In their attempt to block any action during the lame duck session of Congress, Sens. Jon Kyl (R-AZ) and Jim DeMint (R-SC) have callously resorted to questioning Senate Majority Leader Harry Reid’s (D-NV) faith for potentially keeping Congress in session through the start of the new Congress next year. Kyl has accused Reid of “disrespecting” Christians, while DeMint said it’s “sacrilegious.”
Several notable leaders of the Christian faith community have already slammed the two senators for using Christmas as an excuse to halt efforts to pass the New START Treaty.
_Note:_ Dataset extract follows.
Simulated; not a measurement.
{"formula": "YVW2O8", "space_group": "P2/c", "property": "relaxed structure and formation energy", "method": {"name": "r²SCAN+U (U = 1 eV on V and 3 eV on W)", "program": "dft", "known_error": "On oxides and halides with a U in our tests, it missed measured formation enthalpies by 0.03 eV per atom and volumes by 1% on average. Its competing phases and elements may have used any of our builds. Put on one zero, their energies agreed within 0.13 meV per atom in nine of ten, but about one magnetic run in fifty ended in another state."}, "notes": ["A learned potential took the relaxation's first steps, and DFT finished it. No distortion of lower symmetry was looked for, except any that an order of spins or orbitals brings, so the crystal may be unstable against one.", "The values with spin–orbit coupling rest on a further run, with no atom moved and the spins started along c. All the others leave it out.", "The hull is built from a list of measured and predicted phases of these elements, in the same method. Most of those were relaxed by a learned potential and then loosely by DFT, which in a few left the potential's cell as it was.", "The energies of the metals with a U, and of O₂, F₂ and Cl₂, each have a shift that is fitted to measured formation enthalpies.", "A label such as O1 counts that element's sites, in the structure's order.", "The formation energy is relative to hcp Y (ferromagnetic in r²SCAN, unlike the real metal; the moments lower that metal by about 40 meV per Y atom), V's fitted energy, W's fitted energy and O₂'s fitted energy.", "The formation energy isn't corrected for spin–orbit coupling.", "The gap in r²SCAN+U may be too narrow, but a U on Mo or W can also open a gap in a crystal that is really a metal.", "The magnetic orders were compared without spin–orbit coupling, which is strong on W, and can change which is lowest.", "r²SCAN+U can choose the wrong magnetic order, or give one to a crystal that really has none."], "caution": "Some of these results are doubtful; see the notes after them.", "structure": {"cell": {"a": 5.218, "b": 5.652, "c": 10.764, "beta": 116.05}, "sites": [["Y", "2e", 0, 0.1721, 0.25], ["V", "2f", 0.5, 0.8328, 0.25], ["W", "4g", 0.2407, 0.3373, 0.9952], ["O", "4g", 0.1737, 0.4001, 0.6153], ["O", "4g", 0.251, 0.1131, 0.1227], ["O", "4g", 0.2861, 0.146, 0.8583], ["O", "4g", 0.3279, 0.3818, 0.4075]], "relaxed_in": "r²SCAN+U (U = 1 eV on V and 3 eV on W)", "before_relaxation": {"source": "a calculated one from the Materials Project", "space_group": "P2/c", "cell": {"a": 5.316, "b": 5.781, "c": 10.886, "beta": 116.32}, "sites": [["Y", "2e", 0, 0.1647, 0.25], ["V", "2f", 0.5, 0.8353, 0.25], ["W", "4g", 0.2442, 0.3418, 0.9968], ["O", "4g", 0.1767, 0.3954, 0.614], ["O", "4g", 0.2486, 0.1143, 0.1241], ["O", "4g", 0.286, 0.1423, 0.8587], ["O", "4g", 0.3243, 0.3853, 0.4031]]}}, "values": {"formation_energy_eV_per_atom": -2.596, "energy_above_hull_meV_per_atom": 64, "band_gap_eV": 0.73, "gap_is_direct": false, "least_direct_gap_eV": 0.82, "density_g_per_cm3": 7.4, "volume_Å3_per_atom": 11.88, "magnetic_order": "ferromagnetic", "kind_of_order_is_decided_in_this_method": true, "net_moment_μB_per_formula_unit": 4.0, "band_gap_with_spin_orbit_eV": 0.75, "dimensions_of_bonding": 3, "is_polar": false, "nearest_neighbours_Å": {"W–O": 1.85, "V–O": 1.94, "Y–O": 2.16}, "neighbours": {"Y": "6 O (2 at 2.16 and 4 at 2.30 Å) [YO₆ octahedron, angles 77 to 113°]", "V": "6 O (2 at 1.94, 2 at 2.12 and 2 at 2.14 Å) [VO₆ octahedron, uneven bonds, angles 84 to 104°]", "W": "6 O at 1.85 to 2.10 Å [WO₆ octahedron, uneven bonds, angles 73 to 104°]", "O1": "2 W at 1.99 and 2.10 Å and 1 V at 2.14 Å", "O2 and O3": "1 W at 1.85 to 1.92 Å, 1 V at 1.94 to 2.12 Å and 1 Y at 2.30 Å", "O4": "2 W at 2.00 and 2.04 Å and 1 Y at 2.16 Å"}, "shortest_distances_of_other_pairs_Å": {"W–W": 3.15, "Y–V": 3.24, "V–W": 3.59, "Y–W": 3.61}, "lowest_mixture_of_other_formulas": [{"formula": "VWO4", "space_group": "Cmmm", "share_of_atoms": 0.5, "formation_energy_eV_per_atom": -2.332, "structure_is_by_analogy": true}, {"formula": "Y2WO6", "space_group": "P2/c", "share_of_atoms": 0.375, "formation_energy_eV_per_atom": -3.321, "structure_is_from": "the Materials Project"}, {"formula": "WO2", "space_group": "P4_2/mnm", "share_of_atoms": 0.125, "formation_energy_eV_per_atom": -1.988, "structure_is_from": "the Materials Project"}], "energy_above_that_mixture_meV_per_atom": 64}, "notes_on_the_results": {"notes": ["Through its 6 O, Y shares edges with 2 V, and corners with 8 W. Through its 6 O, V shares edges with 2 Y, and corners with 8 W. Through its 6 O, W shares edges with 2 W, and corners with 4 Y and 4 V.", "Another structure of this formula, one from the Materials Project in space group P1, lies 66 meV per atom above the crystal.", "Occupations of the d shells' natural orbitals, out of 1 for each spin, with U = 1 eV on V and 3 eV on W: V, majority 0.98, 0.96, 0.31, 0.23, 0.20 and minority 0.21, 0.15, 0.09, 0.07, 0.05; W, majority 0.94, 0.38, 0.36, 0.33, 0.31 and minority 0.36, 0.34, 0.26, 0.24, 0.18.", "The electrons with a U may settle in several states, and this is the lowest that a search found in this cell.", "The band gap is indirect, from the zone-boundary point k = (0, 0.5, 0) to Γ. Both edges of the gap belong to the majority spin. The least direct gap within one spin lies at Γ. Here k is in the reciprocal axes of the conventional cell.", "A U works against bonds between atoms of Mo or W, and favours moments in their place. In our tests the U stretched the Mo–Mo pairs of four halides 0.6 to 0.7 Å beyond their measured lengths, which r²SCAN alone missed by 0.2 to 0.3. It stretched two other crystals' by 0.2, and left several as they were. In this crystal, atoms of Mo or W have moments, and their polyhedra share edges or faces. Not all such neighbours really bond. But if these do, their moments, their couplings and the gap may be false, and a form with shorter bonds may be more stable. An oxide may also seem much more stable than it is: of 36 with such moments, the U lowered the energy above the hull in 28, and by over 100 meV per atom in 11."]}, "run_times": {"relaxation_and_ground_state": ["The learned potential PET-OMat, first guess at the structure, which DFT may not use (24 atoms): 11 s on 4 vCPUs (Intel Xeon).", "r²SCAN+U single point, 21 runs: from 11 s (24 atoms, 24 k-points, spin-polarised, light settings) to 5.0 min (48 atoms, 72 k-points, spin-polarised) on 4 vCPUs, summing to 34 min.", "r²SCAN+U single point, 9 runs (spin-polarised, light settings): from 8 s (24 atoms, 64 k-points) to 42 s (48 atoms, 24 k-points) on 16 vCPUs, summing to 3.4 min.", "r²SCAN+U single point, 5 runs (spin-polarised): from 4 s (24 atoms, 140 k-points) to 6 s (48 atoms, 32 k-points, light settings) on one H100 GPU, summing to 24 s.", "r²SCAN+U search for the lowest filling of the orbitals, 2 runs (24 atoms, 12 k-points, spin-polarised, light settings): 26 s to 6.0 min each on 4 vCPUs (Intel Xeon).", "r²SCAN+U relaxation (24 atoms, 75 k-points, spin-polarised, 8 steps): 4.5 min on 4 vCPUs (AMD EPYC 7R43).", "r²SCAN+U relaxation, 2 runs (48 atoms, spin-polarised): 53 s (45 k-points, 7 steps) and 58 s (36 k-points, 9 steps) on 16 vCPUs (AMD EPYC).", "r²SCAN+U single point with band energies (24 atoms, 144 k-points, bands at 154 k-points, spin-polarised): 66 s on 16 vCPUs (Intel Xeon).", "r²SCAN+U single point with band energies, 2 runs (24 atoms, spin-polarised): 29 s (48 k-points, bands at 18 k-points) and 71 s (144 k-points, bands at 10 k-points) on 4 vCPUs (Intel Xeon).", "r²SCAN+U+SOC single point with band energies (24 atoms, 48 k-points, bands at 18 k-points): 2.7 min on 16 vCPUs (AMD EPYC).", "Together these used 5.5 vCPU-hours and 24 s of an H100."]}}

Today, several other faith leaders chimed in to condemn the senators’ remarks, noting that delaying a vote on the DREAM Act would also be antithetical to the teachings of Christ and the spirit of Christmas.
Pastor Troy Jackson of the University Christian Church of Ohio told me that he “didn’t realize our elected officials had Christmas break like elementary and high school kids do”:
The DREAM Act would be a great way to honor or celebrate Jesus for Christians. I’m shocked that anyone would think that leaving town or leaving that great bill on the table would somehow be ‘honoring’ of Jesus or would even say that voting it would be sacrilegious.
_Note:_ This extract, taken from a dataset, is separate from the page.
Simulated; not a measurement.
{"formula": "MgInMoF6", "space_group": "P-31c", "property": "magnetic ordering temperature, exchange couplings and magnons", "method": {"name": "r²SCAN+U (U = 2.7 eV on Mo) fit to collinear orders' energies, with a classical Monte Carlo", "program": "The DFT code and UppASD 6.0.2", "known_error": "On oxides and fluorides with a U it was mostly too low, and came within a quarter of the measured ordering temperature for 7 of 9 in our first test but only 1 of 11 in a second, where it gave 0.1 to 2 times the measured one, and it was far too high for a ferromagnetic iodide."}, "notes": ["These values belong to the calculated collinear order, which may well not be the real one, and another order would have others.", "The couplings are from the energies of collinear orders, with the relaxed crystal held. 10 runs were made, in cells of up to 36 atoms. The k-meshes have 15 to 48 points.", "The model leaves out anisotropy, which can hold a collinear order against a small gain.", "The Curie–Weiss temperature is much rougher than an ordering temperature, and can have the wrong sign where couplings compete.", "A coupling's neighbours are the number of such pairs that an atom of its first site has, on average.", "With the same couplings, quantum spins S would have mean-field and Curie–Weiss temperatures (S + 1)/S times as large as these classical ones.", "With a U the couplings and magnons may still be too strong. Classical spins order too low, which can hide that in the temperature.", "The remaining notes are on the crystal's structure and ground state.", "The gap in r²SCAN+U may be too narrow, but a U on Mo or W can also open a gap in a crystal that is really a metal.", "r²SCAN+U can choose the wrong magnetic order, or give one to a crystal that really has none."], "caution": "Some of these results are doubtful; see the notes after them.", "structure": {"cell": {"a": 5.454, "c": 11.801}, "sites": [["Mg", "2c", "1/3", "2/3", 0.25], ["In", "2b", 0, 0, 0], ["Mo", "2d", "2/3", "1/3", 0.25], ["F", "12i", 0.0101, 0.3722, 0.1595]], "relaxed_in": "r²SCAN+U (U = 2.7 eV on Mo)", "starting_structure": "a calculated one from the Alexandria database"}, "values": {"curie_temperature_K": null, "mean_field_temperature_K": null, "curie_weiss_temperature_K": -0.16, "model_keeps_the_order": false, "magnon_bandwidth_meV": null, "mean_spins_with_what_they_induce_μB": {"Mo": 3.0}, "chief_couplings": [{"pair": "Mo–Mo", "distance_Å": 5.45, "neighbours": 6, "J_meV": -0.01}, {"pair": "Mo–Mo", "distance_Å": 6.69, "neighbours": 6, "J_meV": 0.0}, {"pair": "Mo–Mo", "distance_Å": 8.63, "neighbours": 6, "J_meV": 0.01}]}, "ground_state": {"method": "r²SCAN+U", "program": "dft", "energy_above_hull_meV_per_atom": 72, "magnetic_order": "ferromagnetic", "kind_of_order_is_decided_in_this_method": false}, "notes_on_the_results": {"notes": ["They are fitted to E = −Σ J e·e over pairs of unit vectors, so a positive J favours parallel spins. There are 3 couplings, out to 8.6 Å, which take in those of longer bonds. The fit misses the energies by 0.00 meV per spin, where those energies span 0.10 meV per spin. One of the orders lies 0.05 meV per spin below the calculated order.", "All of one atom's couplings add up to: Mo −0.04 meV.", "Cooled in UppASD, the model ends in another collinear order, 0.05 meV per spin below this order. In that state the Mo–Mo pairs at 5.45 Å that are parallel in this order have a mean cosine of −0.33, and the Mo–Mo pairs at 6.69 Å that are parallel in this order have a mean cosine of −0.33.", "In a classical Monte Carlo (UppASD) the cooled state orders at 0.15 K, against 0.26 K in mean field. Since that state isn't the collinear order that was calculated, neither of its temperatures is given as a value. The order's stiffness depends on distant couplings, which stand in for all longer ones, so the Monte Carlo's figure is rough.", "The remaining notes are on the crystal's structure and ground state.", "The lowest calculated mixture of competing phases rests on the fitted energy of Mo, with which that metal's compounds are usually off by 0.1 eV for each of its atoms, and seldom by over 0.3. Alloys and other metal-rich compounds of Mo are left out in r²SCAN+U, and one of them might lower the mixture.", "The magnetic order is undecided, since the lowest states are too close to rank with confidence.", "The gap depends on the order: in r²SCAN+U and on the same k-points, another state, with opposed spins and no net moment, has a gap that is 0.20 eV wider."]}, "run_times": {"this_property": ["r²SCAN+U single point, 2 runs (18 atoms, 48 k-points, spin-polarised): 18 to 26 s each on 4 vCPUs (AMD EPYC).", "r²SCAN+U single point, 8 runs (36 atoms, spin-polarised): from 10 s (25 k-points) to 20 s (16 k-points) on 16 vCPUs (AMD EPYC), summing to 1.8 min.", "UppASD, classical Heisenberg Monte Carlo temperature scan with the model's ground state (2 spins and 18 couplings per cell, supercells of some thousands of spins): 20 s on 16 vCPUs (Intel Xeon).", "Together these used 38 vCPU-minutes."]}}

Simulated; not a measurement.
{"formula": "BaCr2(SeO3)4", "space_group": "P-1", "property": "orbital make-up of the electronic states", "method": {"name": "r²SCAN+U (U = 1 eV on Cr), with Löwdin's projections of the states", "program": "our DFT code", "known_error": "In our tests on eleven compounds of Cr to Ni, VASP's U, which acts on other orbitals than our DFT code's, gave the d states 1 to 9 points more of the valence edge, in one made the lowest empty state another band's, and moved the d states' centre up by up to 0.4 eV and the anion's p down by up to 0.6 in the five where those were compared, while another choice of orbitals often changes a share by 10 to 60% of itself."}, "notes": ["Our DFT code projects the states on free atoms' orbitals, made orthogonal by Löwdin's method, and our own script averages over energy, so counts and shares are approximate.", "A shell's centre is the mean energy of the middle 80% of its filled states, over all its element's atoms, and its marks are the means around their 10% and 90% points. Its count includes its share of the bonds, so a formally empty shell has one too.", "What a shell has below the lowest energy that is counted, as in the 2s bands of N, O and F, is left out, so its count can be short.", "Energies are from the valence-band top, and states are counted down to −12 eV, or −17 for Ba 5p. A shell may have gaps between its marks, so its centre is a mean and needn't be a level. Weight in a distant band can pull a mark far out, and the centre too.", "The U lowers the filled states of the shell that it acts on and raises the empty ones, so these figures depend on its size.", "The shares of the highest filled and the lowest empty state are means over any states that are degenerate with them. Those within 0.3 eV can differ, since a flatter band nearby can outweigh that state.", "The rest of the states lies in shells that aren't named, such as most elements' outer s, or in no orbital, as between the atoms. Most metals' empty p shells aren't projected on, so their neighbours' counts and shares take in part of that weight.", "The empty d shell of Ba is projected on for the shares, and not for the counts.", "The d shell of Ba is wide enough to take in part of the neighbours' states, so its weight in the filled states can be too high.", "These states are calculated without spin–orbit coupling, which would split Ba 5p and Se 4p.", "The remaining notes are on the crystal's structure and ground state.", "In our tests on oxides, the gap in r²SCAN with a U missed measured ones by 0.5 eV on average, and was about as often too wide as too narrow.", "r²SCAN+U can choose the wrong magnetic order, or give one to a crystal that really has none."], "structure": {"cell": {"a": 5.223, "b": 6.826, "c": 7.732, "alpha": 85.4, "beta": 90.07, "gamma": 85.8}, "sites": [["Ba", "1a", 0, 0, 0], ["Cr", "1b", 0, 0, 0.5], ["Cr", "1e", 0.5, 0.5, 0], ["Se", "2i", 0.0074, 0.449, 0.2567], ["Se", "2i", 0.4812, 0.2076, 0.6691], ["O", "2i", 0.0262, 0.7119, 0.569], ["O", "2i", 0.1708, 0.6404, 0.9046], ["O", "2i", 0.2363, 0.9339, 0.31], ["O", "2i", 0.2741, 0.0274, 0.6701], ["O", "2i", 0.3124, 0.3809, 0.1982], ["O", "2i", 0.4464, 0.2519, 0.8842]], "relaxed_in": "r²SCAN+U (U = 1 eV on Cr)", "starting_structure": "a guess, made by putting other elements into another crystal's structure, and relaxing or resizing it with learned potentials"}, "values": {"filled_shells": {"Ba 5p": {"electrons_per_atom": 5.9, "centre_eV": -10.93, "lower_mark_eV": -11.6, "upper_mark_eV": -9.9}, "Cr 3d": {"electrons_per_atom": 4.1, "centre_eV": -2.05, "lower_mark_eV": -5.6, "upper_mark_eV": -0.2}, "Se 4p": {"electrons_per_atom": 2.1, "centre_eV": -5.31, "lower_mark_eV": -6.8, "upper_mark_eV": -1.5}, "O 2p": {"electrons_per_atom": 4.9, "centre_eV": -3.23, "lower_mark_eV": -6.8, "upper_mark_eV": -1.1}}, "shares_within_0.3_eV_of_the_valence_band_top_percent": {"Cr 3d": 50, "O 2p": 42, "Se 4p": 3, "Ba 5d": 1, "the rest": 4}, "shares_within_0.3_eV_of_the_conduction_band_bottom_percent": {"Cr 3d": 61, "O 2p": 14, "Se 4p": 10, "Ba 5d": 1, "the rest": 14}, "shares_of_the_highest_filled_state_percent": {"O 2p": 46, "Cr 3d": 43, "Se 4p": 5, "the rest": 5}, "shares_of_the_lowest_empty_state_percent": {"Cr 3d": 60, "Se 4p": 12, "O 2p": 11, "Ba 5d": 1, "the rest": 16}}, "ground_state": {"method": "r²SCAN+U", "program": "our DFT code", "energy_above_hull_meV_per_atom": 0, "magnetic_order": "antiferromagnetic"}, "notes_on_the_results": {"notes": ["The highest energy at which Ba 5p holds most of the states is −10.47 eV, and the next band begins 3.50 eV above that."]}, "run_times": {"this_property": ["Our DFT code, r²SCAN+U single point with density of states, 2 runs (38 atoms, 36 k-points, 392-point k-mesh for the density of states, spin-polarised): 3.2 to 3.5 min each on 16 vCPUs (AMD EPYC).", "Of these, the runs added for the analysis of the shells (methods run: r²SCAN+U) used 55 vCPU-minutes.", "Of these, the runs added for the analysis of the band edges (methods run: r²SCAN+U) used 51 vCPU-minutes.", "A calculation may also rest on runs that weren't added for it."]}}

Today, Conservatives for Comprehensive Immigration Reform hosted a call featuring conservative leaders from diverse Evangelical denominations. I got the chance to ask the speakers on the call to respond to Kyl and DeMint’s remarks. Rev. Jerry Dykstra, Executive Director of the Christian Reformed Church in North America stated:
Jesus, who was a high respecter of the Sabbath — which was not simply a national or religious holiday, but was their day of complete rest in his own culture — said that on the Sabbath we need to do what is right. If doing what is right means that we have to work through a Christmas holiday, then by all means we work through a Christmas holiday. [...] I think that’s a manuevering that’s really in appropriate.
Dr. Mat Staver, Founder and Chairman of Liberty Counsel and Dean if Liberty University School of Law dismissed the senators’ comments entirely:
I’m not sure that I would think that that kind of a comment actually deserves a legitimate answer. The fact of the matter is no one is asking somebody to work on Christmas Day. But if you’re asked to work a couple of additional days — they are servants of the public. I just don’t think such a comment has much merit.
Reid has also fired back at Kyl and DeMint, saying, “I don’t need to hear the sanctimonious lectures of Senators Kyl and DeMint to remind me of what Christmas means.”
Bishop Minerva Carcaño of the Desert Southwest Conference of The United Methodist Church left me the following message:
I believe that nothing would honor the Christ Child more than for Christians, among them Congressional leaders, to work for justice throughout the Christmas season and every day. If anything we should work even harder for God’s justice in the season when we remember that the Prince of Peace has been born among us. I know that I and thousands of religious leaders all across this country will be at work on Christmas Eve, why not our Congressional leaders?